A real number is indicated by a 0x07 byte followed by 8 bytes of double value.

Boolean

  • 0x08 indicates boolean true
  • 0x09 indicates boolean false

Null

0x0a indicates the null value

Array of Templated Objects

0x0b indicates a compact array of objects follows. Some of the bigger datastructures returned by watchman are tabular data expressed as an array of objects. This serialization type factors out the repeated object keys into a header array listing the keys, followed by an array containing all the values of the objects.

To represent missing keys in templated arrays, the 0x0c encoding value may be present. If encountered it is interpreted as meaning that there is no value for the key that would have been decoded in this position.
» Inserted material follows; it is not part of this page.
First-principles data

r2SCAN+rVV10 gives P63/mmc Ti3Al(0001) on F-43m GaAs(110) (remark: this method failed a lab check: work of separation) a work of separation of 2.44 J/m². r2SCAN+rVV10 predicts that NbIr3(100) grown on CdO(100) (remark: this method failed a lab check: work of separation) has a work of separation of 2.40 J/m². r2SCAN+rVV10 gives hexagonal BN(0001) grown on HgCdTe2(100) [zincblende (110)], lattice match 4 a work of separation of 0.209 J/m², a shortest distance across of 3.53 Å and an interface dipole of -0.152 eV. r2SCAN+rVV10 gives Fm-3m CdF2(111) on P63/m Si3N4(0001) a work of separation of 2.53 J/m², a shortest distance across of 1.64 Å and an interface dipole of -0.906 eV. r2SCAN+rVV10 predicts that Pt(110) grown on CaWO4(112), lattice match 3 (remark: this method failed a lab check: work of separation) has a work of separation of 0.852 J/m². r2SCAN+rVV10 predicts that SrTe(100) grown on RbBr(100), lattice match 2 has a work of separation of 0.212 J/m², a shortest distance across of 3.36 Å and an interface dipole of 0.461 eV. r2SCAN+rVV10 predicts that P63/mmc Ti(0001) on Fm-3m YN(100) (remark: this method failed a lab check: work of separation) has a work of separation of 2.60 J/m². r2SCAN+rVV10 predicts that TaTe4(110) grown on cubic ZnS(110) (remark: this method failed a lab check: work of separation) has a work of separation of 0.275 J/m². r2SCAN+rVV10 predicts that MgTe2(100) grown on Bi2Se3(0001) has a work of separation of 0.221 J/m², a shortest distance across of 3.28 Å and an interface dipole of -0.0551 eV. r2SCAN+rVV10 predicts that P-3m1 MgBr2(0001) on F-43m GaP(111)B has a work of separation of 0.226 J/m², a shortest distance across of 2.74 Å and an interface dipole of -0.895 eV. r2SCAN+rVV10 predicts that Ru5Si3(010) grown on SnF4(001) (remark: this method failed a lab check: work of separation) has a work of separation of 0.915 J/m². r2SCAN+rVV10 predicts that fcc Co(100) grown on B(01-12), lattice match 2 (remark: this method failed a lab check: work of separation) has a work of separation of 4.29 J/m². r2SCAN+rVV10 predicts that GaAs(110) grown on Cu3VSe4(110) has a work of separation of 0.811 J/m², a shortest distance across of 2.29 Å and an interface dipole of 0.225 eV. r2SCAN+rVV10 predicts that I4/mmm In(001) on F-43m SiGe(110) (remark: this method failed a lab check: work of separation) has a work of separation of 1.47 J/m². r2SCAN+rVV10 predicts that hexagonal MoTe2(0001) grown on CrCl3(0001) has a work of separation of 0.290 J/m², a shortest distance across of 3.94 Å and an interface dipole of -0.232 eV. r2SCAN+rVV10 predicts that CaO2H2(0001) grown on MgO2H2(0001) has a work of separation of 0.366 J/m², a shortest distance across of 1.75 Å and an interface dipole of 0.219 eV.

This is distinct from the null value.

For example:

[
{"name": "fred", "age": 20},
{"name": "pete", "age": 30},
{"age": 25 },
]

is represented similar to:

["name", "age"],
[
"fred", 20,
"pete", 30,
0x0c, 25
]

The precise sequence is:

0b          template
00 array -- start prop names
0302 int, 2 -- two prop names
02 string -- first prop "name"
0304 int, 4
6e616d65 "name"
02 string -- 2nd prop "age"
0303 int, 3
616765 "age"
0303 int, 3 -- there are 3 objects
02 string -- object 1, prop 1 name=fred
0304 int, 4
66726564 "fred"
0314 int 0x14 -- object 1, prop 2 age=20
02 string -- object 2, prop 1 name=pete
0304 int 4
70657465 "pete"
031e int, 0x1e -- object 2, prop 2 age=30
0c skip -- object 3, prop 1, not set
0319 int, 0x19 -- object 3, prop 2 age=25

Note: to avoid hostile "decompression bombs", Watchman will reject parsing template objects that have an empty set of keys.